───── TEXT FOR ANALYSIS ─────

The intangible assets recognised reflect acquired customer relationships, the
value of the acquired future committed order book, together with the acquired
technology. A significant amount of the value of the acquired business is
attributable to its workforce and sales knowhow and contributes to the
goodwill recognised upon acquisition. £0.4m of goodwill has been allocated to
the Materials Sciences segment in relation to the acquisition of BNV and
£0.8m of goodwill has been recognised within the Vacuum segment in relation
to Henniker. The intangible assets total is split between Henniker (£1.4m)
and BNV (£0.8m).

The majority of the deferred tax liabilities recognised represent the tax
effect which will result from the amortisation of the intangible assets,
estimated using the tax rate substantively enacted at the balance sheet date.

 

7.   Acquisitions (continued)

 

These acquisitions resulted in revenue of £2.4m and a profit after tax
(before adjusting items) attributable to owners of the parent company of
£0.3m in the period post-acquisition. After amortisation of intangible
assets, the contribution to owners of the parent company's results amounted to
a loss of £0.1m after tax.

If these acquisitions had completed on 1 January 2023, revenue for the Group
for the year ended 31 December 2023 would have increased by a further £0.9m
and profit after tax (before adjusting items) attributable to the owners of
the parent company would have increased by a further £0.1m. After
amortisation of intangible assets, the contribution to owners of the parent
company's results would have amounted to a loss of £0.3m after tax.

 

Acquisition of Luciol Instruments SA (post balance sheet event)

Post year-end, on 1 February 2024, the Group's subsidiary PE.fiberoptics
acquired 100% of the shares of Luciol Instruments SA ("Luciol") for an initial
cash consideration of CHF 2m plus a potential earn-out capped at CHF 0.5m. Due
to the timing of this acquisition, full disclosures have not been provided,
including fair value of acquired assets and liabilities. A payment in respect
of surplus working capital totalling CHF 0.7m was made in February 2024,
covered by the business's existing cash resources.

─────

▶ _EXERCISES_
• a. Which amounts in Swiss francs (CHF) does the text on acquisitions give, and what is each one for? List them all.
• b. According to the text on acquisitions, how much goodwill has been recognised within the Vacuum segment in relation to Henniker?

───── DATA PROVIDED ─────

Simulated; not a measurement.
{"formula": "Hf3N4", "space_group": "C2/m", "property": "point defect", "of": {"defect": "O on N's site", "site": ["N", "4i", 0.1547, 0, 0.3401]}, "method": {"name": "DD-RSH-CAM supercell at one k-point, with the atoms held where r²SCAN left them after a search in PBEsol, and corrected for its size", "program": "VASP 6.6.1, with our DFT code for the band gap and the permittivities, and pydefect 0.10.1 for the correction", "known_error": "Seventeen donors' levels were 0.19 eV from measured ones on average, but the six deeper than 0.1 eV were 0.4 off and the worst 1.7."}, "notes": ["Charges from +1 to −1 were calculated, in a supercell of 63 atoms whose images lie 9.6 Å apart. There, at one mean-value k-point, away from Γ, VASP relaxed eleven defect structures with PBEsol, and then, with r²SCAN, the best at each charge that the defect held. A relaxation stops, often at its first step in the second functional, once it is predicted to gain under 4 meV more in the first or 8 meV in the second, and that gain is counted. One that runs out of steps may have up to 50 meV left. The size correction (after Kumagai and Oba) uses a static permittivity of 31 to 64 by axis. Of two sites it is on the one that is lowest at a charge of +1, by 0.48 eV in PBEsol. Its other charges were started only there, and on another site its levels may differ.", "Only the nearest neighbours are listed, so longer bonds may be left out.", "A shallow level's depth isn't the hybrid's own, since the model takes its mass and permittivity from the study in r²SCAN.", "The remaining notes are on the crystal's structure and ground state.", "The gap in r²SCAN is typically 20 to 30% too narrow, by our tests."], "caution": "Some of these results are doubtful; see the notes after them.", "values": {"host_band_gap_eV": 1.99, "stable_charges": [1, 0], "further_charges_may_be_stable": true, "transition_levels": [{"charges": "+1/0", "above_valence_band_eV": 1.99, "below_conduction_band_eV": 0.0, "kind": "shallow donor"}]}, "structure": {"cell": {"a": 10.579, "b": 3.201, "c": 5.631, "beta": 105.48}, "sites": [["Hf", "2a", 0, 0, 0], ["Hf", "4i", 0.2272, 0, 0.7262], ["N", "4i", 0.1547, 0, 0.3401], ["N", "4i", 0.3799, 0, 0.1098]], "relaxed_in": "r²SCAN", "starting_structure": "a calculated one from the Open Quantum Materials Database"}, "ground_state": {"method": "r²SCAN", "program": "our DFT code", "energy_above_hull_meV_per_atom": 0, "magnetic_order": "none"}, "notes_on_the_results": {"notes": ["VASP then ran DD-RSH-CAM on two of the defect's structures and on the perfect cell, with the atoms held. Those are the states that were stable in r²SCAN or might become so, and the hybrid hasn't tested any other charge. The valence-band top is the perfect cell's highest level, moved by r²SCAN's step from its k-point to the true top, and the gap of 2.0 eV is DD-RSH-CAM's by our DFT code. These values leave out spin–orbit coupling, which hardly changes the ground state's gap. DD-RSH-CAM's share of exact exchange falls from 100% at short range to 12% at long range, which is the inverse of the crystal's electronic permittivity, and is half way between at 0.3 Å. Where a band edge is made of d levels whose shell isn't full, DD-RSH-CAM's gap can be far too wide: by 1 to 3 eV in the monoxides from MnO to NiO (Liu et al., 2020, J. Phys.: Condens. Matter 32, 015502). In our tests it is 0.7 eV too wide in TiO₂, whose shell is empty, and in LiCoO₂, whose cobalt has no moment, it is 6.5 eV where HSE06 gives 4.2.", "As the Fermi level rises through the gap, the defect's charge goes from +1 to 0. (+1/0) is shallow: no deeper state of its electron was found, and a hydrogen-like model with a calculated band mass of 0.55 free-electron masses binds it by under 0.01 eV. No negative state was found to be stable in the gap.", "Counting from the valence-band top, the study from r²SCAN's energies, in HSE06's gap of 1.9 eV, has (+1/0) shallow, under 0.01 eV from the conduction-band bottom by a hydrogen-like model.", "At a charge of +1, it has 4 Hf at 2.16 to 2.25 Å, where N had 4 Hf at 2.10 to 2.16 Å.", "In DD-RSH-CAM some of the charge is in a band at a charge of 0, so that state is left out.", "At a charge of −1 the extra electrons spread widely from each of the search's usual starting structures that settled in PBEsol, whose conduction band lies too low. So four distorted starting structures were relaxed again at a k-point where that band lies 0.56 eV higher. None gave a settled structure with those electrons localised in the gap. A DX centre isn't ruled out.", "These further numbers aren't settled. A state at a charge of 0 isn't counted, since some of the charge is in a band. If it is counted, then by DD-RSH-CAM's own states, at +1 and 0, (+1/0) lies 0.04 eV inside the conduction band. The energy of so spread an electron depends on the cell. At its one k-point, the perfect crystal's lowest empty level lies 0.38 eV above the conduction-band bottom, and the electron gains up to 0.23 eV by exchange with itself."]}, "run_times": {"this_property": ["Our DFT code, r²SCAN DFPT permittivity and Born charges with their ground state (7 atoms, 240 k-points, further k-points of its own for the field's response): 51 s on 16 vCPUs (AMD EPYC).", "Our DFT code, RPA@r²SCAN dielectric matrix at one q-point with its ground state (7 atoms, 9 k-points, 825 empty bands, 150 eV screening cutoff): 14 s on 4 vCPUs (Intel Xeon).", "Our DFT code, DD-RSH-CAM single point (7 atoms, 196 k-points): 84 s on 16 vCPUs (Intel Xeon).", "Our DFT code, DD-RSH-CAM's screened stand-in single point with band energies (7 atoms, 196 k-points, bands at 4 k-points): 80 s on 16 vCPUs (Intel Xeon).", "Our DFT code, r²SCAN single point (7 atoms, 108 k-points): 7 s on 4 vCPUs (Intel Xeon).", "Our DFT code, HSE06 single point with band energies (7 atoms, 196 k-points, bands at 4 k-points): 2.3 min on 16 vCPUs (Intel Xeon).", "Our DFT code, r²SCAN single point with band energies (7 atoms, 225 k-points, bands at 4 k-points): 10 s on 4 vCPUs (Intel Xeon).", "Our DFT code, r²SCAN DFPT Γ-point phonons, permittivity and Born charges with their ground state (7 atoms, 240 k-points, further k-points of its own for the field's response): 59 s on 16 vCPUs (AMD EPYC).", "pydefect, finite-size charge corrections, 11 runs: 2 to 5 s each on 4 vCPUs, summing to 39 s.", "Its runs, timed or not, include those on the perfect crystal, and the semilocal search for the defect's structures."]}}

─────

▶ _PER-TASK ANSWERS_
• a.
- CHF 2m: initial cash consideration for Luciol Instruments SA
- CHF 0.5m: cap on the potential earn-out
- CHF 0.7m: payment in respect of surplus working capital

• b. £0.8m